Economic behavior is more complex than assumed by conventional economic theory. Political economy explains the functioning of government. Behavioral economics ties psychology into human behavior.
Economists assume that individuals make rational decisions. However real people are more complex.
Based on what you have learned in your assigned reading, answer the following questions in your initial post:
What are the human behaviors economists should observe when creating economic models? Example: people tend to find solutions that are good enough, but not the best solutions.
In your responses, comment on at least two of your peers’ posts and share example of how non-rational human behavior can change an economic outcome.
Aleisha Pohlenz– Human behaviors have a large impact on decisions that are made even in business situations, but even more so when dealing with personal economic decisions. As the text states people are irrational (much of the time) – we make decisions based on emotions, passed experiences, strong beliefs/values and even “instinct”, sometimes we even have a hard time accepting an outcome and learning from it. I think its also extremely important that many people (although we may not always see it or admit it) have a sense of entitlement – feeling entitled can impact decisions and responses to various situations.
Stacy Portmann – One of the human behaviors that stand out in my mind is the story of the prisoner’s dilemma. Self-interest and the ego motivate behavior and that self interest can result in unpredicted negative outcomes.
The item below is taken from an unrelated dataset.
0.2424, 0.108, 0.8212], ["Sr", 0.176, 0.5093, 0.7093], ["O", 0.8018, 0.0354, 0.8467], ["O", 0.321, 0.9584, 0.7937], ["O", 0.1788, 0.8696, 0.9685], ["O", 0.0781, 0.8858, 0.8444], ["O", 0.8086, 0.6663, 0.566], ["O", 0.6825, 0.3233, 0.9673], ["Sr", 0.9397, 0.362, 0.6569], ["O", 0.5795, 0.9888, 0.7399], ["O", 0.6693, 0.6386, 0.8466], ["O", 0.6576, 0.8448, 0.9679]]}, "structure_after_r2scan": {"lattice_angstrom": [[9.228, 5.328, 0.0], [-9.228, 5.328, 0.0], [0.0, 0.0, 51.43]], "sites_fractional": [["Si", 0.0037, 0.5056, 0.5343], ["Si", 0.1676, 0.8335, 0.5335], ["Si", 0.0021, 0.9979, 0.5357], ["Si", 0.1667, 0.3358, 0.5346], ["Si", 0.3383, 0.6714, 0.5337], ["Si", 0.34, 0.1703, 0.5348], ["Si", 0.4939, 0.4975, 0.5339], ["Si", 0.6715, 0.8364, 0.5246], ["Si", 0.503, 0.0055, 0.5246], ["Si", 0.6679, 0.3363, 0.5336], ["Si", 0.831, 0.6659, 0.5349], ["Si", 0.8332, 0.1649, 0.534], ["C", 0.1712, 0.6695, 0.521], ["C", 0.3342, 0.0017, 0.5203], ["C", 0.1686, 0.1667, 0.5225], ["C", 0.3325, 0.5026, 0.5209], ["C", 0.5034, 0.8371, 0.5194], ["C", 0.5018, 0.3358, 0.5209], ["C", 0.6645, 0.6657, 0.5208], ["C", 0.8387, 0.0025, 0.5206], ["C", 0.6703, 0.1701, 0.5201], ["C", 0.8348, 0.5026, 0.5213], ["C", 0.9993, 0.8325, 0.5217], ["C", 0.9986, 0.334, 0.5217], ["Si", 0.1664, 0.6658, 0.4845], ["Si", 0.3326, 0.0007, 0.4833], ["Si", 0.1674, 0.1667, 0.4853], ["Si", 0.3318, 0.4994, 0.4845], ["Si", 0.4994, 0.8328, 0.4821], ["Si", 0.4996, 0.3339, 0.4845], ["Si", 0.6665, 0.6655, 0.4834], ["Si", 0.836, 0.0013, 0.4834], ["Si", 0.6681, 0.1687, 0.4832], ["Si", 0.8341, 0.5011, 0.4847], ["Si", 0.9998, 0.8326, 0.4849], ["Si", 0.9999, 0.3338, 0.4849], ["C", 0.1667, 0.5, 0.4718], ["C", 0.3333, 0.8333, 0.4718], ["C", 0.1667, 1.0, 0.4718], ["C", 0.3333, 0.3333, 0.4718], ["C", 0.5, 0.6667, 0.4718], ["C", 0.5, 0.1667, 0.4718], ["C", 0.6667, 0.5, 0.4718], ["C", 0.8333, 0.8333, 0.4718], ["C", 0.6667, 1.0, 0.4718], ["C", 0.8333, 0.3333, 0.4718], ["C", 0.0, 0.6667, 0.4718], ["C", 0.0, 0.1667, 0.4718], ["Si", 0.1667, 0.5, 0.4349], ["Si", 0.3333, 0.8333, 0.4349], ["Si", 0.1667, 1.0, 0.4349], ["Si", 0.3333, 0.3333, 0.4349], ["Si", 0.5, 0.6667, 0.4349], ["Si", 0.5, 0.1667, 0.4349], ["Si", 0.6667, 0.5, 0.4349], ["Si", 0.8333, 0.8333, 0.4349], ["Si", 0.6667, 1.0, 0.4349], ["Si", 0.8333, 0.3333, 0.4349], ["Si", 0.0, 0.6667, 0.4349], ["Si", 0.0, 0.1667, 0.4349], ["C", 0.1667, 0.6667, 0.4227], ["C", 0.3333, 0.0, 0.4227], ["C", 0.1667, 0.1667, 0.4227], ["C", 0.3333, 0.5, 0.4227], ["C", 0.5, 0.8333, 0.4227], ["C", 0.5, 0.3333, 0.4227], ["C", 0.6667, 0.6667, 0.4227], ["C", 0.8333, 0.0, 0.4227], ["C", 0.6667, 0.1667, 0.4227], ["C", 0.8333, 0.5, 0.4227], ["C", 0.0, 0.8333, 0.4227], ["C", 0.0, 0.3333, 0.4227], ["Si", 0.1667, 0.6667, 0.386], ["Si", 0.3333, 0.0, 0.386], ["Si", 0.1667, 0.1667, 0.386], ["Si", 0.3333, 0.5, 0.386], ["Si", 0.5, 0.8333, 0.386], ["Si", 0.5, 0.3333, 0.386], ["Si", 0.6667, 0.6667, 0.386], ["Si", 0.8333, 0.0, 0.386], ["Si", 0.6667, 0.1667, 0.386], ["Si", 0.8333, 0.5, 0.386], ["Si", 0.0, 0.8333, 0.386], ["Si", 0.0, 0.3333, 0.386], ["C", 1.0, 0.5, 0.3738], ["C", 0.1667, 0.8333, 0.3738], ["C", 0.0, 0.0, 0.3738], ["C", 0.1667, 0.3333, 0.3738], ["C", 0.3333, 0.6667, 0.3738], ["C", 0.3333, 0.1667, 0.3738], ["C", 0.5, 0.5, 0.3738], ["C", 0.6667, 0.8333, 0.3738], ["C", 0.5, 1.0, 0.3738], ["C", 0.6667, 0.3333, 0.3738], ["C", 0.8333, 0.6667, 0.3738], ["C", 0.8333, 0.1667, 0.3738], ["Si", 1.0, 0.5, 0.337], ["Si", 0.1667, 0.8333, 0.337], ["Si", 0.0, 0.0, 0.337], ["Si", 0.1667, 0.3333, 0.337], ["Si", 0.3333, 0.6667, 0.337], ["Si", 0.3333, 0.1667, 0.337], ["Si", 0.5, 0.5, 0.337], ["Si", 0.6667, 0.8333, 0.337], ["Si", 0.5, 1.0, 0.337], ["Si", 0.6667, 0.3333, 0.337], ["Si", 0.8333, 0.6667, 0.337], ["Si", 0.8333, 0.1667, 0.337], ["C", 0.1667, 0.6667, 0.3248], ["C", 0.3333, 0.0, 0.3248], ["C", 0.1667, 0.1667, 0.3248], ["C", 0.3333, 0.5, 0.3248], ["C", 0.5, 0.8333, 0.3248], ["C", 0.5, 0.3333, 0.3248], ["C", 0.6667, 0.6667, 0.3248], ["C", 0.8333, 0.0, 0.3248], ["C", 0.6667, 0.1667, 0.3248], ["C", 0.8333, 0.5, 0.3248], ["C", 0.0, 0.8333, 0.3248], ["C", 0.0, 0.3333, 0.3248], ["H", 0.1667, 0.6667, 0.304], ["H", 0.3333, 0.0, 0.304], ["H", 0.1667, 0.1667, 0.304], ["H", 0.3333, 0.5, 0.304], ["H", 0.5, 0.8333, 0.304], ["H", 0.5, 0.3333, 0.304], ["H", 0.6667, 0.6667, 0.304], ["H", 0.8333, 0.0, 0.304], ["H", 0.6667, 0.1667, 0.304], ["H", 0.8333, 0.5, 0.304], ["H", 0.0, 0.8333, 0.304], ["H", 0.0, 0.3333, 0.304], ["Si", 0.9974, 0.4977, 0.9984], ["Si", 0.1639, 0.8375, 0.9995], ["Si", 0.9943, 0.9961, 0.9987], ["Si", 0.1681, 0.3305, 0.9985], ["Si", 0.3298, 0.6674, 0.9977], ["Si", 0.3353, 0.1657, 0.008], ["Si", 0.4956, 0.4966, 0.9985], ["Si", 0.6597, 0.829, 0.999], ["Si", 0.4981, 0.9992, 0.9991], ["Si", 0.6726, 0.3306, 0.9984], ["Si", 0.8303, 0.6604, 0.9974], ["Si", 0.8299, 0.1625, 0.0084], ["C", 0.1637, 0.6671, 0.011], ["C", 0.3331, 0.9984, 0.0133], ["C", 0.1651, 0.1634, 0.0119], ["C", 0.3303, 0.499, 0.0112], ["C", 0.4961, 0.8318, 0.0118], ["C", 0.5035, 0.3331, 0.0119], ["C", 0.664, 0.6632, 0.011], ["C", 0.83, 0.9954, 0.0127], ["C", 0.6641, 0.1638, 0.0131], ["C", 0.8331, 0.4978, 0.0118], ["C", 0.9947, 0.8311, 0.0115], ["C", 0.0003, 0.3306, 0.0118], ["Si", 0.1656, 0.6669, 0.0479], ["Si", 0.333, 0.9984, 0.0498], ["Si", 0.166, 0.1659, 0.0494], ["Si", 0.3332, 0.5008, 0.048], ["Si", 0.4987, 0.8322, 0.0482], ["Si", 0.502, 0.3347, 0.0492], ["Si", 0.6657, 0.6658, 0.0478], ["Si", 0.8322, 0.9976, 0.0496], ["Si", 0.6657, 0.1661, 0.0497], ["Si", 0.8337, 0.5005, 0.0482], ["Si", 0.9982, 0.8319, 0.0481], ["Si", 0.001, 0.3344, 0.0493], ["C", 0.1667, 0.5, 0.0611], ["C", 0.3333, 0.8333, 0.0611], ["C", 0.1667, 1.0, 0.0611], ["C", 0.3333, 0.3333, 0.0611], ["C", 0.5, 0.6667, 0.0611], ["C", 0.5, 0.1667, 0.0611], ["C", 0.6667, 0.5, 0.0611], ["C", 0.8333, 0.8333, 0.0611], ["C", 0.6667, 1.0, 0.0611], ["C", 0.8333, 0.3333, 0.0611], ["C", 0.0, 0.6667, 0.0611], ["C", 0.0, 0.1667, 0.0611], ["Si", 0.1667, 0.5, 0.0979], ["Si", 0.3333, 0.8333, 0.0979], ["Si", 0.1667, 1.0, 0.0979], ["Si", 0.3333, 0.3333, 0.0979], ["Si", 0.5, 0.6667, 0.0979], ["Si", 0.5, 0.1667, 0.0979], ["Si", 0.6667, 0.5, 0.0979], ["Si", 0.8333, 0.8333, 0.0979], ["Si", 0.6667, 1.0, 0.0979], ["Si", 0.8333, 0.3333, 0.0979], ["Si", 0.0, 0.6667, 0.0979], ["Si", 0.0, 0.1667, 0.0979], ["C", 0.1667, 0.6667, 0.1102], ["C", 0.3333, 0.0, 0.1102], ["C", 0.1667, 0.1667, 0.1102], ["C", 0.3333, 0.5, 0.1102], ["C", 0.5, 0.8333, 0.1102], ["C", 0.5, 0.3333, 0.1102], ["C", 0.6667, 0.6667, 0.1102], ["C", 0.8333, 0.0, 0.1102], ["C", 0.6667, 0.1667, 0.1102], ["C", 0.8333, 0.5, 0.1102], ["C", 0.0, 0.8333, 0.1102], ["C", 0.0, 0.3333, 0.1102], ["Si", 0.1667, 0.6667, 0.1469], ["Si", 0.3333, 0.0, 0.1469], ["Si", 0.1667, 0.1667, 0.1469], ["Si", 0.3333, 0.5, 0.1469], ["Si", 0.5, 0.8333, 0.1469], ["Si", 0.5, 0.3333, 0.1469], ["Si", 0.6667, 0.6667, 0.1469], ["Si", 0.8333, 0.0, 0.1469], ["Si", 0.6667, 0.1667, 0.1469], ["Si", 0.8333, 0.5, 0.1469], ["Si", 0.0, 0.8333, 0.1469], ["Si", 0.0, 0.3333, 0.1469], ["C", 1.0, 0.5, 0.159], ["C", 0.1667, 0.8333, 0.159], ["C", 0.0, 0.0, 0.159], ["C", 0.1667, 0.3333, 0.159], ["C", 0.3333, 0.6667, 0.159], ["C", 0.3333, 0.1667, 0.159], ["C", 0.5, 0.5, 0.159], ["C", 0.6667, 0.8333, 0.159], ["C", 0.5, 1.0, 0.159], ["C", 0.6667, 0.3333, 0.159], ["C", 0.8333, 0.6667, 0.159], ["C", 0.8333, 0.1667, 0.159], ["Si", 1.0, 0.5, 0.1958], ["Si", 0.1667, 0.8333, 0.1958], ["Si", 0.0, 0.0, 0.1958], ["Si", 0.1667, 0.3333, 0.1958], ["Si", 0.3333, 0.6667, 0.1958], ["Si", 0.3333, 0.1667, 0.1958], ["Si", 0.5, 0.5, 0.1958], ["Si", 0.6667, 0.8333, 0.1958], ["Si", 0.5, 1.0, 0.1958], ["Si", 0.6667, 0.3333, 0.1958], ["Si", 0.8333, 0.6667, 0.1958], ["Si", 0.8333, 0.1667, 0.1958], ["C", 0.1667, 0.6667, 0.2081], ["C", 0.3333, 0.0, 0.2081], ["C", 0.1667, 0.1667, 0.2081], ["C", 0.3333, 0.5, 0.2081], ["C", 0.5, 0.8333, 0.2081], ["C", 0.5, 0.3333, 0.2081], ["C", 0.6667, 0.6667, 0.2081], ["C", 0.8333, 0.0, 0.2081], ["C", 0.6667, 0.1667, 0.2081], ["C", 0.8333, 0.5, 0.2081], ["C", 0.0, 0.8333, 0.2081], ["C", 0.0, 0.3333, 0.2081], ["H", 0.1667, 0.6667, 0.2289], ["H", 0.3333, 0.0, 0.2289], ["H", 0.1667, 0.1667, 0.2289], ["H", 0.3333, 0.5, 0.2289], ["H", 0.5, 0.8333, 0.2289], ["H", 0.5, 0.3333, 0.2289], ["H", 0.6667, 0.6667, 0.2289], ["H", 0.8333, 0.0, 0.2289], ["H", 0.6667, 0.1667, 0.2289], ["H", 0.8333, 0.5, 0.2289], ["H", 0.0, 0.8333, 0.2289], ["H", 0.0, 0.3333, 0.2289], ["O", 0.0765, 0.3484, 0.9102], ["O", 0.0665, 0.3082, 0.6214], ["O", 0.8131, 0.1404, 0.5647], ["O", 0.2531, 0.3712, 0.8495], ["O", 0.1239, 0.9249, 0.6912], ["O", 0.4976, 0.2178, 0.8444], ["O", 0.7754, 0.2205, 0.8007], ["O", 0.3778, 0.7095, 0.5643], ["Sr", 0.8454, 0.8736, 0.8213], ["Sr", 0.6107, 0.7924, 0.8777], ["O", 0.7504, 0.3888, 0.6299], ["Sr", 0.2048, 0.7702, 0.6668], ["Sr", 0.2901, 0.972, 0.8862], ["O", 0.0527, 0.887, 0.9095], ["O", 0.3565, 0.1652, 0.5658], ["Sr", 0.3551, 0.7725, 0.7647], ["Sr", 0.8212, 0.8235, 0.9376], ["Sr", 0.7304, 0.1819, 0.711], ["Sr", 0.6079, 0.4229, 0.9368], ["O", 0.0088, 0.5548, 0.6851], ["O", 0.9863, 0.0101, 0.9677], ["Sr", 0.8467, 0.3351, 0.5915], ["Sr", 0.5534, 0.1764, 0.6509], ["O", 0.2945, 0.7582, 0.9068], ["Sr", 0.0032, 0.7677, 0.5958], ["Sr", 0.7605, 0.6184, 0.6509], ["O", 0.3808, 0.6974, 0.6804], ["Sr", 0.9489, 0.7216, 0.7157], ["O", 0.972, 0.3008, 0.742], ["Sr", 0.6195, 0.7238, 0.5878], ["Sr", 0.4574, 0.3827, 0.8746], ["Sr", 0.1841, 0.7345, 0.823], ["Sr", 0.5486, 0.3795, 0.5972], ["O", 0.3992, 0.5828, 0.7433], ["O", 0.6693, 0.3215, 0.5644], ["Sr", 0.9251, 0.2466, 0.9469], ["Sr", 0.8565, 0.0486, 0.6058], ["Sr", 0.6418, 0.6331, 0.7669], ["Sr", 0.2106, 0.0791, 0.9444], ["O", 0.7607, 0.0962, 0.6681], ["Sr", 0.9633, 0.0053, 0.673], ["Sr", 0.201, 0.3329, 0.764], ["O", 0.8311, 0.6505, 0.966], ["Sr", 0.1067, 0.686, 0.9399], ["O", 0.0141, 0.5213, 0.5657], ["Sr", 0.5126, 0.8736, 0.9377], ["Sr", 0.9261, 0.7094, 0.8712], ["Sr", 0.313, 0.3919, 0.6491], ["O", 0.3081, 0.1786, 0.7531], ["O", 0.6937, 0.4469, 0.7804], ["Sr", 0.7254, 0.405, 0.8262], ["O", 0.4908, 0.5022, 0.5649], ["O", 0.9875, 0.99, 0.5672], ["O", 0.0487, 0.1088, 0.796], ["O", 0.1678, 0.343, 0.5657], ["O", 0.9988, 0.4791, 0.9674], ["O", 0.1852, 0.5188, 0.7964], ["Sr", 0.9461, 0.4642, 0.771], ["O", 0.4808, 0.4721, 0.9676], ["O", 0.1589, 0.3114, 0.9673], ["O", 0.6003, 0.9251, 0.6099], ["O", 0.6189, 0.8109, 0.7967], ["Sr", 0.0086, 0.2784, 0.8239], ["Sr", 0.8093, 0.0416, 0.7674], ["O", 0.3265, 0.6711, 0.9662], ["Sr", 0.1856, 0.5414, 0.8767], ["O", 0.3957, 0.7586, 0.847], ["O", 0.8554, 0.8348, 0.7506], ["O", 0.169, 0.2828, 0.6861], ["Sr", 0.2053, 0.5416, 0.595], ["Sr", 0.9711, 0.1111, 0.8872], ["Sr", 0.5277, 0.1801, 0.7688], ["O", 0.3682, 0.2186, 0.6283], ["O", 0.1018, 0.7112, 0.7525], ["Sr", 0.4188, 0.5907, 0.8214], ["O", 0.3859, 0.2127, 0.9107], ["Sr", 0.3909, 0.9223, 0.5912], ["O", 0.5439, 0.5816, 0.6267], ["Sr", 0.3189, 0.4912, 0.9365], ["Sr", 0.3087, 0.1681, 0.7062], ["O", 0.1829, 0.8489, 0.5642], ["Sr", 0.5686, 0.7729, 0.7139], ["Sr", 0.1867, 0.1746, 0.5934], ["O", 0.2012, 0.7464, 0.6191], ["O", 0.5524, 0.5899, 0.908], ["O", 0.7569, 0.9772, 0.9119], ["Sr", 0.1142, 0.9432, 0.7663], ["O", 0.4951, 0.0167, 0.9686], ["O", 0.5511, 0.2302, 0.6936], ["Sr", 0.584, 0.0066, 0.8254], ["O", 0.88, 0.86, 0.6269], ["O", 0.7495, 0.7639, 0.6849], ["Sr", 0.595, 0.8197, 0.6517], ["O", 0.9861, 0.5419, 0.8501], ["Sr", 0.267, 0.1193, 0.8227], ["Sr", 0.1775, 0.4904, 0.7096], ["O", 0.8144, 0.0264, 0.8495], ["O", 0.3466, 0.9637, 0.7954], ["O", 0.1765, 0.871, 0.9689], ["O", 0.108, 0.8977, 0.8453], ["O", 0.8072, 0.663, 0.5659], ["O", 0.6808, 0.3169, 0.9678], ["Sr", 0.9354, 0.3498, 0.6566], ["O", 0.5907, 0.9882, 0.741], ["O", 0.6972, 0.644, 0.848], ["O", 0.6638, 0.8408, 0.9681]]}, "definitions": "The barrier for holes is the channel's valence edge less the insulator's, and that for electrons is the insulator's conduction edge less the channel's. By our own rule, the glass's valence edge passes over one filled level for every 20 anions, which in oxides usually puts it 0.2 to 0.7 eV under the highest, and with nitrogen can put it further. Its conduction edge passes over up to as many empty levels that are spread over fewer than ten atoms.", "notes_on_the_results": {"known_limit": "Against 12 measured cases on GaN and SiC, ten of this method's conduction edges were within about 0.8 eV, as often high as low. MgO's was about 3 eV too low, and that of an oxide of Al and Ti 1.5 eV too high. So a change in the barrier for electrons between insulators was no better than predicting none. "}, "run_times": ["r²SCAN and HSE06 on the channel's crystal (8 atoms): 8 s on 16 vCPUs (Intel Xeon).", "melt, quench and vibrations of the glass with PET-MAD, 6 runs (100 atoms): 852 to 1,405 s each on 4 vCPUs (AMD EPYC, Intel Xeon).", "r²SCAN relaxation of the glass in the DFT code, 6 runs (100 atoms): 129 to 1,080 s each on 16 vCPUs (AMD EPYC, Intel Xeon).", "levels of the glass in the DFT code, once with HSE06 and twice with dielectric-dependent PBE0, 6 runs (100 atoms): 289 to 394 s each on 16 vCPUs (AMD EPYC, Intel Xeon).", "melt and quench of the insulator on the channel with PET-MAD, 10 runs (274 atoms): 671 to 1,560 s each on 16 vCPUs (AMD EPYC, Intel Xeon).", "r²SCAN relaxation of the stack in the DFT code, 10 runs (370 atoms): 240 to 787 s each on 16 vCPUs (AMD EPYC, Intel Xeon)."]}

From this week’s readings, we learned that real people are not always rational, yet economic models are based on rational predictions. Economists can create models, however how can an economic model account for human irrational behavior? Human thought processes like being over confident, placing too much weight on small number of vivid observations and reluctance to change their minds are human habits that are difficult to predict. (Manikw, 2021) Using myself as an example, sometimes I make an immediate on the spot financial decision, other times, I might take two years to make up my mind. This explains why I still don’t have curtains on some of my windows! Additionally, preference ordering and transitivity play a part in economic outcomes, as shown in the example in the reading on voting, where the median voter returns the outcome. Humans break agreements. Humans cheat. Humans are generous. Real people are just imperfect when it comes to decision making and reasoning. Economists need to account for human nature and behaviors when creating economic models.